Publisher: Lili Evans

ASIN: B00B3ZVOT2




Author: Lili Evans

Publisher: Lili Evans

ASIN: B00B3ZVOT2

When the estranged adult children of a high society family come home after the murders of their parents, the children must once again face all the issues they faced growing up. While none of them has any reason to miss their parents, the unexpected death of the youngest sibling causes them to realize their parents’ murders may not have occurred as isolated incidents. Suddenly family drama becomes less important as the remaining siblings begin an uneasy alliance to figure out just why everyone died—before one of them becomes next. New author Lili Evans offers readers a traditional murder mystery with a refreshing sense of the genre and a twist that engages and entertains in The Halingsford Murders.

The Halingsford children want nothing to do with their parents, a lawyer father absorbed by his career and a society wife mother who concentrates more on appearances than the heart of matters. After the unsolved murder of one sister, the others decide life at home has become unbearable and one by one leave. Youngest daughter, Nadia, proves herself the exception to her older siblings and still lives at home. At the beginning of the book Nadia helps her mother, Vivien, put the finishing touches on a grand party for William, the Halingsford patriarch and the source for most of the family’s tension.

While the party turns into a smashing success, the entire mood changes abruptly as Vivien and William both die—Vivien from gunshots and William from a weak heart. Suddenly Nadia finds herself with the burden of informing her brothers and sisters of William and Vivien’s deaths. Nadia’s siblings all feel varying degrees of hatred for their parents, but all of them agree to come home for the funeral for the sake of moral decency.

Old rivalries resume the minute all of the Halingsford children come together; William often pitted one against the other, and time and distance haven’t lessened the severity of their intense dislike for one another. But when Rachael, the oldest, discovers Nadia in the family pool dead from a stab wound, the siblings start to see connections between Nadia’s death, William and Vivien’s deaths, and the death of their sister, Dani, five years earlier. Dani, too, had died from a stab wound, and her death provided the siblings the catalyst for leaving home. When their baby sister, Nadia, dies seemingly within reach, the remaining siblings realize they’ll have to share something like family bonds once again if they want to make sense of it all.
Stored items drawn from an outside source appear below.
Computed values

When monoclinic C₄H₆S in C2/c, no. 15 is calculated with rVV10, the lowest Γ-point phonon frequency excluding acoustic modes (imaginary reported as negative) is 12.46 cm-1.

We ran LDA on cubic Li₂CdTl in F-43m, no. 216 and found that its lowest Γ-point phonon frequency excluding acoustic modes (imaginary reported as negative) is 115.3 cm-1.

We ran r²SCAN on Ba2MgUO6 in Fm-3m (+2% biaxial strain in the (111) plane) and found that its lowest Γ-point phonon frequency excluding acoustic modes (imaginary reported as negative) is -48.70 cm-1, its relative permittivity εr (electronic contribution, averaged over directions) is 4.037, its directionally averaged long-wavelength refractive index is 2.009 and its ne − no is -0.008.

When tetragonal V₇Cu in I4/mmm, no. 139 is calculated with PBEsol, the lowest Γ-point phonon frequency excluding acoustic modes (imaginary reported as negative) is 158.3 cm-1.

We ran LDA on SbCl5 in P21/c (at 4 GPa) and found that its lowest Γ-point phonon frequency excluding acoustic modes (imaginary reported as negative) is 38.49 cm-1.

When rhombohedral Li₃VS₃Te in R3m, no. 160 is calculated with SevenNet-l3i5 (machine-learned potential), the lowest Γ-point phonon frequency excluding acoustic modes (imaginary reported as negative) is 61.16 cm-1.

We ran SevenNet-l3i5 (machine-learned potential) on orthorhombic Ni₂Ru₃ in Immm, no. 71 and found that its lowest Γ-point phonon frequency excluding acoustic modes (imaginary reported as negative) is 73.50 cm-1.

We ran MACE-MPA-0 (machine-learned potential) on Ba3CaHf2O8 in P-3m1 and found that its lowest Γ-point phonon frequency excluding acoustic modes (imaginary reported as negative) is -105.6 cm-1.

We ran SevenNet-0 (machine-learned potential) on InAl3O6 in C2/m and found that its lowest Γ-point phonon frequency excluding acoustic modes (imaginary reported as negative) is 115.7 cm-1.

When trigonal SrPb₂Te₃ in P-3m1, no. 164 is calculated with rVV10+SOC, the lowest Γ-point phonon frequency excluding acoustic modes (imaginary reported as negative) is 31.97 cm-1.

When ScHfSn in P4/nmm is calculated with PET-MAD-S 1.6 (machine-learned potential), the lowest Γ-point phonon frequency excluding acoustic modes (imaginary reported as negative) is 90.86 cm-1.

When rhombohedral CoAgAl₆ in R-3, no. 148 is calculated with HSE06, the lowest Γ-point phonon frequency excluding acoustic modes (imaginary reported as negative) is -92.87 cm-1.

We ran PBEsol on Hf3Ta4N7 in C2/m and found that its lowest Γ-point phonon frequency excluding acoustic modes (imaginary reported as negative) is 71.34 cm-1.

We ran PBEsol on SrLa2SnO6 in R-3 and found that its lowest Γ-point phonon frequency excluding acoustic modes (imaginary reported as negative) is 114.8 cm-1, its relative permittivity εr (electronic contribution, averaged over directions) is 4.334, its directionally averaged long-wavelength refractive index is 2.082 and its ne − no is -0.079.

We ran PET-MAD-S 1.6+D3(BJ) (machine-learned potential) on trigonal WMoAs₂Br₂ in P3m1, no. 156 and found that its lowest Γ-point phonon frequency excluding acoustic modes (imaginary reported as negative) is 18.13 cm-1.

When α-sodium monouranate (under +4.5% shear between [100] and [010]) is calculated with r²SCAN, the lowest Γ-point phonon frequency excluding acoustic modes (imaginary reported as negative) is 57.60 cm-1, the relative permittivity εr (electronic contribution, averaged over directions) is 3.581 and the directionally averaged long-wavelength refractive index is 1.892.

We ran PET-OMat-S (machine-learned potential) on monoclinic TaMo₂W₃Al₂ in C2, no. 5 and found that its lowest Γ-point phonon frequency excluding acoustic modes (imaginary reported as negative) is 99.67 cm-1.

When rhombohedral Sn₂Pb₁₁Si in R3m, no. 160 is calculated with PET-MAD-S 1.6 (machine-learned potential), the lowest Γ-point phonon frequency excluding acoustic modes (imaginary reported as negative) is 11.83 cm-1.

We ran rigid-ion Morse (force field) on orthorhombic titanium orthosilicate (TiSiO₄) in Pmmm, no. 47 and found that its lowest Γ-point phonon frequency excluding acoustic modes (imaginary reported as negative) is -122.8 cm-1.

When tetragonal MgPd₆In in P4/mmm, no. 123 is calculated with PBEsol, the lowest Γ-point phonon frequency excluding acoustic modes (imaginary reported as negative) is 91.83 cm-1.

We ran MACE-MPA-0 (machine-learned potential) on monoclinic LuBiO₄ in P2₁/c, no. 14 and found that its lowest Γ-point phonon frequency excluding acoustic modes (imaginary reported as negative) is 45.93 cm-1.

We ran PET-MAD-S 1.6 (machine-learned potential) on MgHfZrAg in P4mm and found that its lowest Γ-point phonon frequency excluding acoustic modes (imaginary reported as negative) is 94.08 cm-1.

We ran PET-OMat-S (machine-learned potential) on tetragonal Ta₂Cu₃ in I4/mmm, no. 139 and found that its lowest Γ-point phonon frequency excluding acoustic modes (imaginary reported as negative) is 83.57 cm-1.

We ran MACE-MPA-0 (machine-learned potential) on monoclinic FePt₂Co₆ in C2/m, no. 12 and found that its lowest Γ-point phonon frequency excluding acoustic modes (imaginary reported as negative) is 95.45 cm-1.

Author Evans uses active verbs in her writing, giving the story the right amount of force where it needs it. She doesn’t shy away from those difficult conversations between characters—the Halingsford children don’t like one another or their parents, and they don’t hesitate to have it out many times, despite the frightening circumstances surrounding them. Evans lets her characters form an uneasy coalition—not even family deaths can dig out the deep-rooted animosity they’ve felt toward one another and their family in general for so many years—but she doesn’t sugarcoat anything or allow fairy dust to make everything better all of a sudden.

A few minor issues may snag readers’ attention for a few minutes. Secondary characters receive minimal attention, and once they no longer actively interact with the main characters the secondary characters almost completely disappear with no explanation whatsoever. Also, a series of letters written by the killer appears, but a significant section of the letters doesn’t match a basic element of the killer’s profile.

But Evans’ writing engages readers enough that they won’t have any problem glossing over these small hitches. A Toronto resident herself, Evans sets the entire story in her native Canada, offering readers a refreshing change from typical U.S. locations. Most notably comes the twist at the end, and readers shouldn’t try to out-guess Evans. This talented writer has done her homework on how to keep the story moving past its expected conclusion.

This reviewer highly recommends The Halingsford Murders for anyone wanting a good old-fashioned murder mystery with twenty-first century verve.